There are many aspects of Julia that are quite intriguing to an
R programmer. I am interested in
programming languages for "Computing with Data", in John Chambers'
term, or "Technical Computing", as the authors of Julia classify it.
I believe that learning a programming language is somewhat like
learning a natural language in that you need to live with it and use
it for a while before you feel comfortable with it and with the
culture surrounding it.
A common complaint for those learning R is finding the name of the
function to perform a particular task. In writing a bit of Julia
code for fitting generalized linear models, as described below, I
found myself in exactly the same position of having to search through
documentation to find how to do something that I felt should be
simple. The experience is frustrating but I don't know of a way of
avoiding it. One word of advice for R programmers looking at
Julia, the names of most functions correspond to the
Matlab/octave names, not the R names. One exception is the
d-p-q-r functions for distributions, as I described in an earlier
posting.
Evaluating a new language
There is a temptation to approach a new programming language with the
idea that it should be exactly like the language I am currently using
but better, faster, easier, ... This is, of course, ridiculous. If
you want R syntax, semantics, function names, and packages then use
R. If you consider another language you should accept that many
tasks will be done differently. Some will be done better than in your
current language and some will not be done as well. And the majority
will just be done differently.
Two primary Julia developers, Jeff Bezanson and Stefan Karpinski,
recently gave a presentation at the lang.NEXT conference. The
slides and
video
can help you get a flavor of the language.

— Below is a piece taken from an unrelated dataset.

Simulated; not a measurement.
{"formula": "RbBiMnTe3", "space_group": "P2_1/m", "property": "altermagnetism and spin splitting", "method": {"name": "r²SCAN+rVV10", "program": "dft", "known_error": "Its classing of a given order agreed with a second analysis for all 137 antiferromagnets in our tests, so it is as sure as the calculated order and structure."}, "notes": ["In the calculated order, spins are opposed in all of the Mn–Mn pairs at 3.15 Å and in none at 4.48 Å. The real crystal's pattern can be another.", "The values leave out spin–orbit coupling.", "The remaining notes are on the crystal's structure and ground state.", "Without spin–orbit coupling, the gap in r²SCAN+rVV10 of a compound of Pb, Bi or Po can be far wider than the real one, as it is in PbTe and Bi₂Te₃.", "With spin–orbit coupling a gap in r²SCAN+rVV10 is usually too narrow, so it needn't be nearer the real one than the gap without.", "r²SCAN+rVV10 can choose the wrong magnetic order, or give one to a crystal that really has none."], "caution": "The crystal's structure or ground state is in some doubt; see the notes after the results.", "values": {"is_altermagnet": false, "largest_spin_moment_within_a_sphere_μB": 4.29}, "structure": {"cell": {"a": 9.983, "b": 4.484, "c": 10.403, "beta": 107.25}, "sites": [["Rb", "2e", 0.2006, 0.25, 0.2405], ["Bi", "2e", 0.6687, 0.25, 0.1286], ["Mn", "2e", 0.0776, 0.25, 0.601], ["Te", "2e", 0.1118, 0.25, 0.8703], ["Te", "2e", 0.539, 0.25, 0.8313], ["Te", "2e", 0.7981, 0.25, 0.4693]], "relaxed_in": "r²SCAN+rVV10", "starting_structure": "a calculated one from the Alexandria database"}, "ground_state": {"method": "r²SCAN+rVV10", "program": "dft", "energy_above_hull_meV_per_atom": 10, "magnetic_order": "antiferromagnetic"}, "notes_on_the_results": {"notes": ["It isn't an altermagnet, since a translation takes one spin's atoms to the other's, which makes the two spins' bands the same at every k-point. None of the orders that were searched is one.", "The remaining notes are on the crystal's structure and ground state.", "The ground state's band edges weren't searched for again with spin–orbit coupling, so its gap with that may be too wide."]}}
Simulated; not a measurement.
{"formula": "WGe2", "space_group": "Pnma", "property": "dilute substitutional solute", "of": {"solute": "As"}, "method": {"name": "r²SCAN supercell, relaxed in a fixed cell and corrected for its strain", "program": "dft", "known_error": "In pure non-magnetic metals, plain r²SCAN missed 22 measured heats of solution by 0.13 eV on average and up to 0.5, 32 changes of volume by 0.6 Å³ and up to 3.8, with transition metals' the worst, and 18 bindings with a vacancy by 0.07 eV and up to 0.2, and all three heats at saturation were 0.3 to 0.7 eV too high; no compound was checked."}, "notes": ["One atom of As took the place of one of Ge or W in a supercell of 48 atoms that repeats every 9.4 Å, and the atoms were relaxed in the fixed cell. Each of three unlike sites was calculated.", "An element's sites are numbered in the order in which the structure lists them.", "The values leave out spin–orbit coupling."], "caution": "Some of these results are doubtful; see the notes after them.", "values": {"replaces": "Ge", "site": ["Ge", "4c", 0.0645, 0.25, 0.8685], "heat_of_solution_from_its_element_eV": 0.12, "chemical_potential_of_the_replaced_atom_for_that_heat_from_its_element_eV": 0.0, "heat_of_solution_at_saturation_eV": 0.28, "change_of_volume_Å3_per_solute_atom": 0.6}, "structure": {"cell": {"a": 6.377, "b": 3.466, "c": 8.539}, "sites": [["W", "4c", 0.2486, 0.25, 0.1706], ["Ge", "4c", 0.0645, 0.25, 0.8685], ["Ge", "4c", 0.1337, 0.25, 0.4598]], "relaxed_in": "r²SCAN", "starting_structure": "a calculated one from the Materials Project"}, "ground_state": {"method": "r²SCAN", "program": "dft", "energy_above_hull_meV_per_atom": 69, "magnetic_order": "none"}, "notes_on_the_results": {"notes": ["Its heat of solution on Ge1 is 0.12 eV, counted from black As (space group Cmce, not its usual form). By these energies the host lies above a mixture of other phases, and so can't grow in equilibrium. The conditions that those would set stand in for its growth, with a chemical potential, counted from the element at 0 K, of 0.00 eV for Ge. The heat would be 0.21 eV on Ge2 and 3.63 eV on W. At saturation the heat on Ge1 is 0.28 eV, with chemical potentials, counted from the elements at 0 K, of −0.16 eV for As and 0.00 eV for Ge, in equilibrium with elemental Ge, elemental W and solid W₂As₃ from the Materials Project. The higher the heat at saturation, the less dissolves. The host lies 69 meV per atom above its competing phases of other formulas, and is taken as level with them for the chemical potentials, which is a convention: setting them by the host and some of those phases could move a heat by many times that much.", "With the As on Ge1, relaxing moves the nearest atoms: 5 W by 0.02 Å inwards on average; 5 Ge by 0.03 Å outwards on average. The As stays on the site, and as nearest neighbours has 5 W at 2.65 to 2.79 Å and 5 Ge at 2.74 to 3.13 Å. By the cell's stress and the host's bulk modulus, each atom of As would swell the crystal by 0.6 Å³, or 4% of a mean atom's volume. This state has no moments, and no run started with one on the solute.", "On Ge2 the As would change the volume by +0.6 Å³, and has 4 Ge at 2.56 to 2.76 Å and 4 W at 2.57 to 2.66 Å. On W it would change the volume by +10.9 Å³, ends 0.59 Å off the site, and has 7 Ge at 2.38 to 2.84 Å.", "No site between the atoms was calculated. Each cell was relaxed again after the As had been pushed 0.3 Å off its place, so that no symmetry could hold it. That lowered the cell's energy by 0.04 eV for the lone As on W, and the results above are for that form. A lower form may still have been missed. Zero-point motion and the entropy of vibrations are left out.", "The remaining notes are on the crystal's structure and ground state.", "Learned potentials relaxed some other structures of this formula and put them higher, and DFT didn't calculate them, so one may still be lower."]}, "run_times": {"this_property": ["Choice of a supercell: 2 s on 16 vCPUs (AMD EPYC).", "r²SCAN single point (12 atoms, 864 k-points): 17 s on 16 vCPUs (AMD EPYC).", "r²SCAN single point, 10 runs: from 13 s (12 atoms, 864 k-points) to 4.1 min (48 atoms, 6×6×6 k-mesh) on 16 vCPUs (AMD EPYC), summing to 15 min.", "r²SCAN relaxation in a fixed cell, 10 runs (48 atoms, 3×3×3 k-mesh): from 37 s (4 steps) to 1.7 min (9 steps) on 16 vCPUs (AMD EPYC), summing to 9.4 min.", "Together these used 6.5 vCPU-hours.", "Its runs, timed or not, include those on the perfect crystal, but not any shared ones behind its elements' energies and its competing phases."]}}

So, what does Julia provide that R doesn't?
A JIT. The
first time that a function is called with a particular argument
signature it is compiled to machine code using the
LLVM compiler backend. This, naturally, provides
a speed boost. It can also affect programming style. In R one
instinctively writes vectorized code to avoid a performance hit. In
Julia non-vectorized code can have similar and, under some
circumstances, better performance than vectorized code.

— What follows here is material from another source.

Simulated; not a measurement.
{"material": "amorphous SiO₂/largely crystalline HfO₂ with an oxide layer of 50% Mo and 50% Y", "family": "dipole layers between amorphous silica and largely crystalline hafnia", "design": {"dopant": "Y", "codopant": "Mo", "share": 50}, "added_cations_1e14_per_cm2": {"Mo": 3.63, "Y": 3.63}, "method": "Learned potentials made this structure. NEP89 quenched the two films, and PET-MAD relaxed them, and then, with every mass set to 25 u, melted the middle of the stack at 5000 K, held it at 3200 K for 4.5 ps, cooled it to 1400 K in 9 ps and then to 100 K, and relaxed it. r²SCAN at 500 eV (PAW, Γ point, dipole correction) then relaxed it for up to 12 steps, towards 0.12 eV/Å. Atoms tagged 0 stayed where the potentials put them, and those tagged 2 moved as one body. The undoped stacks' and crystalline oxides' values were calculated beforehand in the DFT code, with the same PAW files. A threshold shift is the vacuum step of a blank, which is the same stack with a layer of HfO₂, less this stack's.", "check_against_measurements": "This method missed its check: for six elements, differences between mean shifts were 0.32 V off, where 0.25 was allowed and predicting no change gives 0.44. That supports a large change's direction, and not its size. The other quantities are unchecked. No measured shift was compared for Mo. Measured with Y alone, in other stacks: −0.14 V for 0.1 nm of its oxide, and −0.22 V for 0.7 nm (Zheng et al., IEEE Transactions on Electron Devices, 2022).", "limits": "There is no silicon channel, gate metal or fixed charge, and the layer was put at the interface by hand. The potentials have no explicit long-range electrostatics. PET-MAD's energies favour large dipoles more than r²SCAN's do, so it probably exaggerates differences between layers. The slab's free faces can set its gap. The melt's height is fixed by an assumed volume for each oxide, which the added thickness mostly repeats.", "note": "This is one small glass. Its step scatters from glass to glass by 0.6 to 1.2 V, depending on the layer, so only the mean of many is a prediction. A state's shares are as the DFT code divides it among the atoms, and another division would give other shares.", "zero_of_the_shifts": "The blank only adds HfO₂ to HfO₂, which should shift nothing, yet its vacuum step lies 0.26 ± 0.05 V from that of the stack with no layer, for an unknown cause. So the zero of these shifts is unsure by about that much, and those from the blank were mostly more negative than the measured ones. This layer's mean shift is negative from the blank and positive from the stack with no layer, so the calculation doesn't show which way it moves a threshold.", "threshold_shift_of_all_cells_V": {"mean": -0.226, "standard_error": 0.074, "cells": 128, "mean_from_the_stack_with_no_layer": 0.039}, "r2SCAN": {"vacuum_step_hafnia_less_silica_eV": -1.375, "slab_gap_eV": 2.8, "highest_filled_state_shares": {"O": 0.95, "Si": 0.03, "Hf": 0.0, "Mo": 0.0, "Y": 0.01}, "lowest_empty_state_shares": {"O": 0.36, "Si": 0.01, "Hf": 0.04, "Mo": 0.58, "Y": 0.02}, "threshold_shift_V": 0.009, "largest_force_left_eV_per_angstrom": 0.176, "dopants": {"Mo": {"effective_coordination_number": 4.13, "oxygen_bond_angstrom": 1.791, "share_of_its_oxygens_on_Si": 0.22, "share_of_its_oxygens_on_Hf": 0.28}, "Y": {"effective_coordination_number": 5.81, "oxygen_bond_angstrom": 2.281, "share_of_its_oxygens_on_Si": 0.38, "share_of_its_oxygens_on_Hf": 0.29}}, "Si_O_Si_bridges": 44, "oxygens_on_one_Si": 8, "O_O_bonds": 0}, "structure_from_the_learned_potentials": {"cell_angstrom": [10.5, 10.5, 30.0], "elements": "O O O O O Si Si O Si Si Si Si O O O O O O Si O O O Si O Si Si O Si Si O O O O O O Si O O O O Si O O O O Si Si Si O O O Si Si Si O O O O O O O Si O O O Si O O Si Si O O Hf O O O Hf Hf O O O O Hf O O Hf O O Hf O Hf O O O Hf O O O O O Hf Hf O O O O O O O Hf O O O O O O O Hf Hf Hf Hf O O O O O Hf O O Hf Hf O O Hf Hf O O Hf Hf O Hf Hf O O O O O O O O O O O Mo O O Y O O Y O Mo Y Mo Mo O Y O O O", "tags": "00011101110100101100001110110011101000110001010010101100001001111000111112211211212111211122221112222112222221121112112221112222221211211211122111111111111111111111111111", "positions_angstrom": [[0.65, 7.372, 8.652], [7.923, 1.244, 8.88], [8.606, 9.774, 5.867], [3.648, 2.333, 14.848], [3.127, 10.176, 14.372], [7.642, 7.112, 10.017], [7.054, 9.508, 6.31], [6.883, 8.214, 10.892], [8.085, 2.834, 9.253], [3.918, 6.262, 12.733], [3.577, 5.791, 7.242], [3.985, 9.023, 13.676], [9.646, 9.429, 8.175], [1.666, 3.479, 5.315], [9.187, 7.608, 10.161], [0.365, 2.667, 7.413], [10.369, 3.955, 12.515], [3.91, 8.036, 17.205], [6.63, 6.561, 7.045], [2.725, 1.775, 6.937], [2.504, 6.864, 6.643], [7.392, 6.573, 8.49], [3.151, 0.957, 15.439], [0.754, 1.632, 11.206], [5.356, 3.08, 11.007], [6.426, 0.661, 8.618], [5.458, 0.244, 9.879], [6.725, 5.34, 12.146], [10.016, 9.482, 6.607], [9.395, 3.806, 5.542], [9.371, 3.16, 10.182], [7.348, 5.651, 10.713], [4.923, 9.714, 12.448], [0.58, 0.2, 6.424], [4.891, 1.748, 11.792], [1.262, 1.297, 7.426], [8.175, 3.65, 7.856], [7.003, 2.709, 5.616], [6.65, 3.028, 10.038], [3.292, 5.812, 11.302], [0.353, 3.848, 6.267], [1.536, 0.612, 8.855], [5.041, 6.431, 7.334], [2.943, 0.081, 10.979], [3.737, 4.37, 6.496], [9.183, 4.21, 13.636], [5.783, 1.675, 5.925], [3.136, 2.977, 5.931], [5.834, 3.995, 12.269], [4.432, 2.27, 5.198], [5.113, 8.313, 14.653], [7.929, 3.869, 6.269], [2.899, 4.754, 10.143], [1.421, 0.346, 10.435], [6.676, 9.743, 7.883], [6.801, 7.912, 6.14], [5.627, 1.62, 7.56], [6.175, 0.134, 5.484], [9.814, 7.036, 17.042], [0.434, 5.36, 6.883], [0.163, 8.031, 6.19], [10.264, 8.512, 9.388], [0.529, 9.472, 10.483], [4.093, 3.633, 10.168], [8.01, 5.211, 13.091], [0.928, 6.899, 7.096], [2.892, 5.455, 8.674], [7.207, 5.324, 6.158], [4.538, 0.28, 11.217], [0.234, 3.203, 11.095], [1.45, 4.053, 10.413], [9.368, 4.649, 15.161], [10.292, 2.58, 19.622], [1.507, 0.162, 22.789], [10.252, 8.268, 24.799], [6.802, 6.541, 21.155], [6.83, 7.759, 19.499], [3.255, 1.579, 23.272], [0.874, 6.725, 14.501], [10.28, 1.296, 21.202], [6.756, 0.209, 24.744], [3.344, 9.337, 20.371], [10.253, 6.828, 23.275], [5.628, 9.479, 18.75], [9.367, 0.893, 18.928], [8.433, 5.043, 20.698], [5.003, 7.942, 22.985], [3.268, 1.276, 21.162], [1.521, 10.341, 20.62], [7.062, 1.296, 17.83], [5.004, 9.415, 24.374], [8.515, 5.414, 22.79], [3.254, 0.21, 24.745], [8.501, 7.94, 22.988], [3.159, 2.647, 19.622], [6.605, 4.102, 20.656], [6.86, 1.287, 20.96], [6.75, 8.268, 24.802], [5.004, 2.693, 22.982], [6.755, 5.458, 24.744], [5.004, 4.165, 24.372], [1.458, 5.21, 20.695], [1.447, 3.756, 19.176], [10.257, 5.459, 24.749], [3.254, 5.46, 24.747], [3.255, 8.27, 24.8], [8.515, 0.162, 22.79], [1.506, 5.412, 22.79], [10.256, 0.208, 24.747], [10.188, 7.694, 19.323], [3.172, 4.034, 21.086], [8.504, 2.691, 22.987], [3.119, 6.593, 21.087], [10.306, 9.214, 20.84], [6.853, 9.686, 16.187], [1.503, 7.94, 22.988], [6.762, 9.255, 20.911], [3.097, 7.765, 19.119], [3.252, 6.83, 23.274], [6.752, 6.829, 23.275], [1.504, 9.415, 24.374], [8.414, 6.32, 19.119], [10.21, 4.034, 21.051], [4.93, 6.859, 19.396], [5.009, 0.166, 22.789], [10.256, 3.018, 24.796], [8.504, 9.414, 24.374], [6.752, 3.019, 24.798], [1.507, 2.691, 22.985], [1.506, 4.164, 24.374], [8.586, 10.402, 20.577], [3.256, 3.018, 24.799], [8.522, 8.902, 19.063], [4.863, 5.28, 20.682], [6.753, 1.581, 23.274], [10.216, 6.557, 21.047], [3.822, 5.235, 13.918], [8.508, 4.164, 24.374], [5.168, 0.091, 20.644], [6.346, 5.931, 15.254], [6.456, 2.994, 18.902], [10.256, 1.577, 23.272], [5.005, 5.415, 22.788], [4.619, 3.997, 19.056], [9.122, 1.039, 15.868], [1.53, 1.254, 19.177], [8.664, 7.718, 14.311], [4.214, 5.556, 16.616], [8.568, 3.587, 19.09], [6.531, 7.178, 17.404], [1.242, 9.057, 18.76], [6.552, 3.928, 17.169], [1.826, 1.062, 16.295], [5.137, 6.976, 16.239], [5.629, 6.508, 12.551], [0.291, 9.218, 15.587], [8.059, 5.434, 16.8], [6.428, 1.884, 15.188], [4.34, 0.482, 16.545], [5.005, 3.918, 15.174], [7.761, 10.434, 13.503], [7.964, 1.305, 14.594], [6.953, 8.434, 13.034], [10.17, 7.6, 15.302], [5.921, 0.068, 17.304], [3.267, 7.753, 12.99], [0.286, 0.119, 17.29], [4.859, 1.481, 19.128], [1.478, 6.533, 19.103], [8.516, 2.681, 13.553]]}, "structure_after_r2SCAN": {"cell_angstrom": [10.5, 10.5, 30.0], "elements": "O O O O O Si Si O Si Si Si Si O O O O O O Si O O O Si O Si Si O Si Si O O O O O O Si O O O O Si O O O O Si Si Si O O O Si Si Si O O O O O O O Si O O O Si O O Si Si O O Hf O O O Hf Hf O O O O Hf O O Hf O O Hf O Hf O O O Hf O O O O O Hf Hf O O O O O O O Hf O O O O O O O Hf Hf Hf Hf O O O O O Hf O O Hf Hf O O Hf Hf O O Hf Hf O Hf Hf O O O O O O O O O O O Mo O O Y O O Y O Mo Y Mo Mo O Y O O O", "tags": "00011101110100101100001110110011101000110001010010101100001001111000111112211211212111211122221112222112222221121112112221112222221211211211122111111111111111111111111111", "positions_angstrom": [[0.65, 7.372, 8.652], [7.923, 1.244, 8.88], [8.606, 9.774, 5.867], [3.372, 2.326, 14.277], [2.758, 10.176, 13.894], [7.592, 7.134, 10.008], [7.054, 9.508, 6.31], [6.808, 8.252, 10.825], [8.093, 2.829, 9.24], [3.824, 6.398, 12.563], [3.577, 5.791, 7.242], [3.754, 9.047, 13.365], [9.646, 9.429, 8.175], [1.666, 3.479, 5.315], [9.147, 7.601, 10.154], [0.365, 2.667, 7.413], [10.432, 3.929, 12.422], [3.393, 7.597, 16.647], [6.63, 6.561, 7.045], [2.725, 1.775, 6.937], [2.504, 6.864, 6.643], [7.392, 6.573, 8.49], [2.885, 0.97, 14.921], [0.694, 1.561, 11.21], [5.359, 3.107, 10.956], [6.426, 0.661, 8.618], [5.428, 0.273, 9.834], [6.654, 5.378, 12.13], [10.016, 9.482, 6.607], [9.395, 3.806, 5.542], [9.389, 3.141, 10.134], [7.233, 5.678, 10.677], [4.87, 9.784, 12.348], [0.58, 0.2, 6.424], [4.884, 1.787, 11.739], [1.262, 1.297, 7.426], [8.175, 3.65, 7.856], [7.003, 2.709, 5.616], [6.697, 3.052, 10.074], [3.188, 5.582, 11.343], [0.353, 3.848, 6.267], [1.536, 0.612, 8.855], [5.041, 6.431, 7.334], [2.919, 0.115, 10.929], [3.737, 4.37, 6.496], [9.157, 4.117, 13.436], [5.783, 1.675, 5.925], [3.136, 2.977, 5.931], [5.712, 4.044, 12.26], [4.432, 2.27, 5.198], [4.746, 8.268, 14.394], [7.929, 3.869, 6.269], [2.885, 4.646, 10.07], [1.387, 0.312, 10.42], [6.676, 9.743, 7.883], [6.801, 7.912, 6.14], [5.627, 1.62, 7.56], [6.175, 0.134, 5.484], [9.577, 6.921, 16.606], [0.434, 5.36, 6.883], [0.163, 8.031, 6.19], [10.238, 8.49, 9.387], [0.526, 9.432, 10.478], [4.139, 3.607, 10.036], [8.02, 5.171, 12.935], [0.928, 6.899, 7.096], [2.892, 5.455, 8.674], [7.207, 5.324, 6.158], [4.498, 0.342, 11.142], [0.247, 3.133, 11.028], [1.469, 3.892, 10.269], [9.238, 4.355, 15.001], [9.925, 2.396, 19.042], [1.12, -0.029, 22.192], [9.865, 8.076, 24.202], [6.432, 6.355, 20.549], [6.441, 7.544, 18.839], [2.868, 1.387, 22.675], [0.608, 6.442, 14.089], [9.9, 1.106, 20.61], [6.369, 0.018, 24.146], [3.009, 9.158, 19.793], [9.866, 6.636, 22.678], [5.281, 9.258, 17.989], [9.045, 0.679, 18.336], [8.068, 4.855, 20.128], [4.616, 7.75, 22.388], [2.867, 1.094, 20.574], [1.151, 10.152, 20.055], [6.748, 1.029, 17.293], [4.617, 9.224, 23.777], [8.128, 5.222, 22.192], [2.867, 0.018, 24.148], [8.114, 7.748, 22.39], [2.795, 2.452, 19.036], [6.252, 3.9, 20.132], [6.503, 1.118, 20.301], [6.363, 8.076, 24.205], [4.617, 2.502, 22.385], [6.368, 5.267, 24.147], [4.617, 3.973, 23.775], [1.076, 4.996, 20.113], [1.077, 3.554, 18.596], [9.87, 5.267, 24.152], [2.867, 5.269, 24.15], [2.868, 8.078, 24.202], [8.128, -0.03, 22.192], [1.119, 5.221, 22.193], [9.869, 0.016, 24.15], [9.818, 7.518, 18.765], [2.797, 3.848, 20.493], [8.118, 2.499, 22.39], [2.728, 6.402, 20.506], [9.925, 9.034, 20.27], [6.762, 9.6, 15.394], [1.116, 7.749, 22.391], [6.337, 9.073, 20.245], [2.695, 7.537, 18.599], [2.866, 6.638, 22.677], [6.365, 6.638, 22.678], [1.118, 9.223, 23.777], [8.034, 6.122, 18.529], [9.848, 3.833, 20.486], [4.542, 6.658, 18.847], [4.622, -0.025, 22.192], [9.869, 2.826, 24.199], [8.118, 9.222, 23.777], [6.366, 2.828, 24.201], [1.12, 2.499, 22.388], [1.12, 3.972, 23.777], [8.207, 10.207, 19.96], [2.87, 2.827, 24.202], [8.144, 8.702, 18.484], [4.513, 5.076, 20.106], [6.366, 1.389, 22.676], [9.818, 6.355, 20.468], [3.683, 5.715, 14.007], [8.121, 3.973, 23.776], [4.769, -0.132, 20.029], [6.116, 5.605, 14.803], [6.111, 2.707, 18.444], [9.869, 1.386, 22.675], [4.618, 5.223, 22.191], [4.312, 3.754, 18.535], [9.008, 0.935, 15.366], [1.168, 1.051, 18.605], [8.512, 7.646, 13.975], [4.003, 5.067, 16.334], [8.198, 3.383, 18.559], [6.098, 6.978, 16.803], [0.913, 8.864, 18.246], [6.269, 3.612, 16.67], [1.629, 1.089, 15.87], [4.614, 6.552, 15.712], [5.504, 6.549, 12.378], [0.285, 9.027, 15.139], [7.718, 5.24, 16.36], [6.286, 1.712, 14.593], [4.176, 0.428, 15.882], [4.969, 3.642, 14.762], [7.836, 10.424, 12.871], [7.885, 1.208, 14.068], [6.75, 8.506, 12.979], [10.027, 7.458, 14.906], [5.723, -0.18, 16.579], [3.105, 7.86, 12.482], [0.098, -0.001, 16.769], [4.476, 1.254, 18.557], [1.084, 6.319, 18.543], [8.442, 2.636, 13.115]]}, "run_times": ["melt and quench of 2 cells with the learned potential PET-MAD, 64 runs (170 atoms): 2,051 to 5,493 s each on 4 vCPUs (AMD EPYC, Intel Xeon).", "r²SCAN relaxation, 128 runs (170 atoms): 131 to 1,350 s each on 16 vCPUs (AMD EPYC, Intel Xeon).", "HSE06 single point, 4 runs (170 atoms): 487 to 845 s each on 16 vCPUs (AMD EPYC, Intel Xeon)."]}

A richer type system. Scalars, vectors/arrays, tuples, composite
types and several others can be defined in Julia. In R the
atomic types are actually atomic vectors and the composite types are
either lists (which is actually a type of vector in R, not a
lisp-like list), vectors with attributes (called structures in R
but not to be confused with C's structs). The class systems, S3
and S4, are built on top of these structures.
Currently it is difficult to work with 64-bit integers in R but not
in Julia
Multiple dispatch. In Julia all functions provide multiple
dispatch to handle different signatures of arguments. In some
sense, functions are just names used to index into method tables.
In R terminology all functions are generic functions with S4-like
dispatch, not S3-like which only dispatches on the first argument.
Parallelism. A multiple process model and distributed arrays are a
basic part of the Julia language.
A cleaner model for accessing libraries of compiled code. As Jeff
and Stefan point out, languages like R and Matlab/octave
typically implement the high-level operations in "glue" code that,
in turn, accesses library code. In Julia one can short-circuit
this process and call the library code from the high-level
language. See the earlier blog posting on accessing the Rmath
library from Julia. This may not seem like a big deal unless you
have written thousands of lines of glue code, as I have.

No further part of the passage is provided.